This week I’m going to print up the instructions for disabling my Anti-Theft System and just do it (something about clipping a yellow wire when the car is on)- I’m doing to die, aren’t I? And then I’ll say good-bye to July.

Now onto the ‘Single Life”. Sometimes I wonder what life would be like if I didn’t have an independent streak that scares suitors away. I long for companionship, but I’m self reliant. It makes for even more slim pickings. I think instinctively most (not all) men want to be with a woman who relies on them. Helpless without them perhaps. I’m needy! But only when things become too overwhelming and it’d be nice to shift some of the burden over “Can you please take care of the car so I can fix the washer and do the grocery shopping, take care of Jonathon, wash clothes, fix meals, clean up after the cats, take care of the bills, and do my hair?” It’d help me not to fantasize about being in a fetal position for five minutes so I can get my head together and tackle stuff once I’m finished sucking my thumb. I think for the most part I expect people to leave so I never get into the habit of getting used to them, let alone counting on them.

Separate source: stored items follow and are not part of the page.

ML-r2SCAN gives Ti₈Mn₈In₂As₂N₅ (P3̄c1, #165) a plasma frequency of 1.86 eV.
ML-r2SCAN predicts that Na₂In₆Ga₂Sn₇Hg (F4̄3m, #216) has a plasma frequency of 1.69 eV.
ML-r2SCAN+rVV10, from the Fermi surface predicts that In₄O₆Cl (P4̄3m, #215) has a mean plasma frequency of 1.80 eV.
ML-r2SCAN predicts that Ta2Te3 (P21/m) has a plasma frequency of 1.68 eV.
ML-r2SCAN predicts that NbMoC (Fdd2, #43) has a plasma frequency of 4.02 eV.
ML-r2SCAN predicts that Zr₂W₃Os (R3̄m, #166) has a plasma frequency of 4.24 eV.
ML-r2SCAN gives Ba₂Ag₄Bi₁₁PdPb (P6̄m2, #187) a plasma frequency of 3.59 eV.
ML-r2SCAN gives NiRh₆Ir₂ (P1̄, #2) a plasma frequency of 4.49 eV.
ML-r2SCAN predicts that Hf7Ti7MnPt47 (P4/nmm) has a plasma frequency of 2.53 eV.
ML-r2SCAN predicts that Hf₂Nb₄C₃P₃ (C2/c, #15) has a plasma frequency of 3.41 eV.
ML-r2SCAN gives Zr3SiN (Cmcm) a plasma frequency of 3.34 eV.
ML-r2SCAN predicts that CrPt (P4/nmm, #129) has a plasma frequency of 4.32 eV.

The single person may find themselves in awkward situations now and then because our lives are a little bit more grey than the coupled person. We are not the moral police for others. Guilt is something we bring upon ourselves- but it’s not necessary. Unless you intentionally go out of your way to hurt someone… than most negative emotions are pointless.

Although we miss some of the things that others take for granted and there’s definitely a downside there are certain perks that make up for it. What are those perks? If you’re a coupled person, then you probably know what they are- ‘Quiet time’, ‘Not answering to anyone for your actions’, ‘Making a decision without someone second guessing you or causing you to feel inadequate for that decision’, ‘Watching what you want’, ‘Wearing what you want’, ‘Going where you want and not having to tell anyone where you’ve been.’

I don’t believe in a hell. I’ve no eyes to judge me other than my own. I can’t care what other people decide to do or not do with their lives. I don’t judge other people and I expect the same consideration. If they do opt to judge me then it’s still not my concern. How it must suck to have so little of a life where you must obsess about someone else.

I don’t party nor do I care to. I don’t do street drugs or anything illegal- and I don’t even date. I’m not a mean person and I’d never inflict pain or misery on another person intentionally (sometimes my conversations can be so painfully boring that I unintentionally inflict misery). There are a million secrets of others that I’m taking to my grave and for the most part, I prefer to be a bonus in life as opposed to a bane. I think I’ve earned the right to a few moments here and there where I don’t have to be the saint of the world.

Tonight’s agenda: I just finished bringing my hair down a shade or two, showered, refreshed and smelling like raspberries. I’ve no idea what I want to do with my evening. Things have been pretty quiet on this end for a while and it’s just been me inside my own head once the eight o’clock hour chimes. More wine, more sitting on my back porch, more film or more writing. Perhaps all four.